A just-released ranking of states by their "tax-friendliness" to business finds Wyoming the most-friendly and New Jersey the least.
The annual ranking is produced by The Tax Foundation in Washington, D.C., a nonpartisan, pro-business research group that has been following and reporting on U.S. federal and state tax policy since 1937.
The 10 friendliest among the 50 states are, order of amorousness: Wyoming, South Dakota, Nevada, Alaska, Florida, New Hampshire, Washington, Montana, Texas and Utah.
The 10 with the most bilious tax policies, in descending order, are: Iowa, Maryland, Wisconsin, North Carolina, Minnesota, Rhode Island, Vermont, California, New York, and geddout-a-heah New Jersey.
New Jersey, says the Foundation, owes its anchor-man standing to its having the third-worst individual income tax rate, the fifth-worst sales tax, the 13th worst corporate tax and the second-worst property tax.
Ranking the 50 states isn't easy, the Foundation admits. For each state, its tax index takes into account 118 different variables in five major areas of taxation: business taxes, individual income taxes, sales taxes, unemployment insurance taxes and property taxes. The combination gives a state its overall ranking.

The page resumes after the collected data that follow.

DFT results

PbSn₅As₆ [Cm] was studied in PET-MAD-S 1.6+D3(BJ) (machine-learned potential), where its ΔH_f equals 0.0 eV/atom.
Within GGA-PBEsol, Al2GaSb3 [R3] is found to have a ΔH_f of -0.1 eV/atom.
Al₂Mg₆La [P4/mmm] was studied in AM05, where its ΔH_f equals -0.1 eV/atom.
PtNi3O6 [R3] was studied in HSE, where its ΔH_f equals -1.0 eV/atom.
Within BEEF-vdW, Sr₂AgLi₂NaS₄ [Cm] is found to have a ΔH_f of -1.5 eV/atom.
Within PET-OMat-S (machine-learned potential), SnPd₂La₂ [Immm] is found to have a ΔH_f of -0.9 eV/atom.
Within HSE, SnInCu₃Se₂ [R3̄m] is found to have a ΔH_f of -0.1 eV/atom.
InAl₂RhMg₂ [C2/m] was studied in PET-MAD-S 1.6 (machine-learned potential), where its ΔH_f equals -0.4 eV/atom.
Within optB88-vdW, Ca₂BrCl₇ [P1] is found to have a ΔH_f of -1.7 eV/atom.
Within DFT-LDA, Li4Si2SeS5 [P1] (remark: doubtful: it includes the strain energy of another functional's geometry) is found to have a ΔH_f of -1.1 eV/atom.
Cd5HgSSe5 [R3] was studied in DFT-LDA (remark: doubtful: it includes the strain energy of another functional's geometry), where its ΔH_f equals -0.5 eV/atom.
VHfCS [P6̄m2] was studied in HSE (remark: doubtful: it includes the strain energy of another functional's geometry), where its ΔH_f equals -1.1 eV/atom.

While every state levies taxes on property and on unemployment insurance, some choose not to levy one or more of the other major taxes. Wyoming, Nevada and South Dakota, for example, have no corporate or individual income tax. There's no sales tax in either New Hampshire or Montana, and Alaska does not levy any state sales tax or individual income tax. Those states place well in the Foundation's rankings.
Maryland, though in the bottom 10, rose in the rankings this year (from 44th to 42nd) because it eliminated its so-called millionaires tax, which had applied a rate of 6.25 percent to incomes of over $1 million.

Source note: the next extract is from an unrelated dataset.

Simulation summary

crystal	symmetry	functional	shear modulus (Hill average) [GPa]	Young's modulus (Hill average) [GPa]	elastic constant C11 [GPa]	elastic constant C12 [GPa]	elastic constant C13 [GPa]	elastic constant C33 [GPa]
Cd3ZnS3Se	R3m	PET-OMat-S (machine-learned potential)	20.10	53.59	85.50	39.26	35.27	91.71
DFT-PBEsol gives tetragonal cadmium mercury telluride (Cd3Hg2Te5) (I-4m2) a mean atomic volume of 34.4 Å³ per atom. PET-OMat-S (machine-learned potential) predicts that monoclinic NbNi intermetallic (P21/m) has a mean atomic volume of 14.4 Å³ per atom. DFT-HSE06 gives orthorhombic PdPtIn2 intermetallic (Immm) a mean atomic volume of 17.5 Å³ per atom. DFT-HSE06 predicts that LuSc3S4F4 (I4mm) (+1.5% biaxial strain in the (110) plane) has a mean atomic volume of 14.4 Å³ per atom. vdW-DF-C09 gives Pt5Cd (P4/mmm) a mean atomic volume of 15.6 Å³ per atom. r2SCAN+D4 predicts that CF4 phase II (at 1 GPa) has a mean atomic volume of 11.4 Å³ per atom. When CF4 (C2/c) at ambient pressure is measured, the volume is 13.32 Å³/atom (diffraction). DFT-PBEsol gives Ti2TaGe3 (P2/m) a mean atomic volume of 15.6 Å³ per atom. SevenNet-0 (machine-learned potential) predicts that monoclinic Bi2AlO4F (C2/m) has a mean atomic volume of 15.0 Å³ per atom. revPBE0 predicts that Li3RhO4 (Cmmm) (+2% biaxial strain in the (010) plane) has a mean atomic volume of 9.2 Å³ per atom. PET-OMat-S (machine-learned potential) predicts that trigonal GaBNP (P3m1) has a mean atomic volume of 12.1 Å³ per atom. PET-OMAD-S (machine-learned potential) predicts that orthorhombic Ba2SrCa intermetallic (Imm2) has a mean atomic volume of 50.9 Å³ per atom. DFT-PBEsol gives cubic niobium rhodium germanide (NbRhGe) (F-43m) (+1% uniaxial strain along [110]) a mean atomic volume of 17.2 Å³ per atom. LDA+U gives trigonal nickel rhenium oxide (NiRe2O8) (P-3m1) (+3% biaxial strain in the (0001) plane) a mean atomic volume of 14.6 Å³ per atom. DFT (LDA) gives tetragonal iridium silicide (IrSi2) (I4/mcm) a mean atomic volume of 14.0 Å³ per atom. MS-B86bl predicts that stannite-type Ag2ZnGeS4 has a mean atomic volume of 21.9 Å³ per atom. DFT-r2SCAN predicts that thortveitite-type Sc2Ge2O7 (-3% biaxial strain in the (100) plane) has a mean atomic volume of 12.1 Å³ per atom.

Illinois, by comparison, dropped from 16th place last year 28th. In early 2011, it enacted a variety of new tax increases, including a 67 percent rise in the rate for personal income tax (from 3 percent to 5 percent). It also raised its corporate income tax from 7.3 percent to 9.5 percent. Businesses in Illinois, says the Foundation, now pay one of the highest corporate tax rates in the industrialized world.